Assignment -
Print every line of the data exactly as shown.

Provided data: Begin

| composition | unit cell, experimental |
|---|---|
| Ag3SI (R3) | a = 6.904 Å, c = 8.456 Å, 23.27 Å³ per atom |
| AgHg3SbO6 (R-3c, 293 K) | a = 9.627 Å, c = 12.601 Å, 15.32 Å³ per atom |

Provided data: End

Response to the task -
| composition | unit cell, experimental |
|---|---|
| Ag3SI (R3) | a = 6.904 Å, c = 8.456 Å, 23.27 Å³ per atom |
| AgHg3SbO6 (R-3c, 293 K) | a = 9.627 Å, c = 12.601 Å, 15.32 Å³ per atom |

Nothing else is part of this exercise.